Fried Green Tomatoes
|Actual edible tomatoes|
Warning: recipes that claim they are a great way to "use up green tomatoes" are liars. All of them. Liars. I don't care how much they tell you they loved it, don't believe them. The comment section is full of people who say, "O what a wonderful idea!," but no one actually says, "I made this and it was great." You know why? Because it wasn't. I ended up making a variation of this Green Tomato Pasta. And it was edible. But do you know why it was edible? Because there was cream, pancetta and Parmesan cheese in it!! That's why! Those hard nasty bitter tart green tomatoes had to be covered up with all that goodness to give the dish any hope of being palatable. I don't even know how to describe the taste of green tomatoes.
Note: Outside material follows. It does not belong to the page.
Relaxed structures: I-42m Cu2CdGeTe4(110) on I-42d SiO2(100)

2 cells of Cu2CdGeTe4(110) on 3 of SiO2(100), with [1-10] along [011]; the film is strained by +4.2% and −1.2% in the plane and −1.3% along its normal. The learned potential PET-MAD placed the film on the substrate, for up to three pairs of terminations. DFT then relaxed up to 6 Å on each side of the interface, with the rest of the substrate held and the rest of the film rigid, and the same atoms of each slab alone.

Rough? Harsh? Burning? Odd. Those are horrible descriptors for which I apologize. The texture is alright. They almost taste like nothing. But there's this bite right before you swallow that says, "you should not be eating this."
The same night I made the pasta I made a salsa verde. I wanted them all gone and spent hours in the kitchen making sure they were killed off. The salsa was successful. Or so I am told. My husband ate the entire bowl before I got a chance to taste it, so you'll have to take his word for it. I did get a few scrapings off the side of the bowl but not enough to convince me it's a good recipe. (And I bear him no ill will for not sharing. I was so scarred from the pasta I wasn't sure I wanted to try it anyway.)
So, next year, if you have an overabundance of green tomatoes, have all your friends over and fry them up. If not, do yourself a favor and use them as fertilizer.
Do you, O Trusted Reader, have a GOOD recipe to use up green tomatoes? Do tell. (But I'm still not entirely sure I will believe you.)